◆ DIRECTIONS: What you return should be the lines from the first line of the records below through the line holding "HSE06 gives Y2Ni4Si2AsP", unchanged.

==== DATASET EXCERPTS

DFT results

HSE06 predicts that N2ScY (P4mm) has a V/N of 13.0 Å³ per atom.

r²SCAN+SOC gives SiTaZr (I4/mmm) a V/N of 18.1 Å³ per atom.

MACE-MPA-0 (machine-learned potential) predicts that RbMg4Sb3 (P4/mmm) (at 2 GPa) has a V/N of 29.5 Å³ per atom.

HSE06 gives Y2Ni4Si2AsP (Amm2) a V/N of 14.7 Å³ per atom.

HISS+SOC gives CLaN2O2Y (P3m1) (under 10 GPa) a V/N of 14.1 Å³ per atom.

PBEsol gives L10 PtZn a V/N of 14.0 Å³ per atom. Measurements on it find a volume of 14.40 Å³/atom (diffraction).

========

◆ RESULT:
DFT results

HSE06 predicts that N2ScY (P4mm) has a V/N of 13.0 Å³ per atom.

r²SCAN+SOC gives SiTaZr (I4/mmm) a V/N of 18.1 Å³ per atom.

MACE-MPA-0 (machine-learned potential) predicts that RbMg4Sb3 (P4/mmm) (at 2 GPa) has a V/N of 29.5 Å³ per atom.

HSE06 gives Y2Ni4Si2AsP (Amm2) a V/N of 14.7 Å³ per atom.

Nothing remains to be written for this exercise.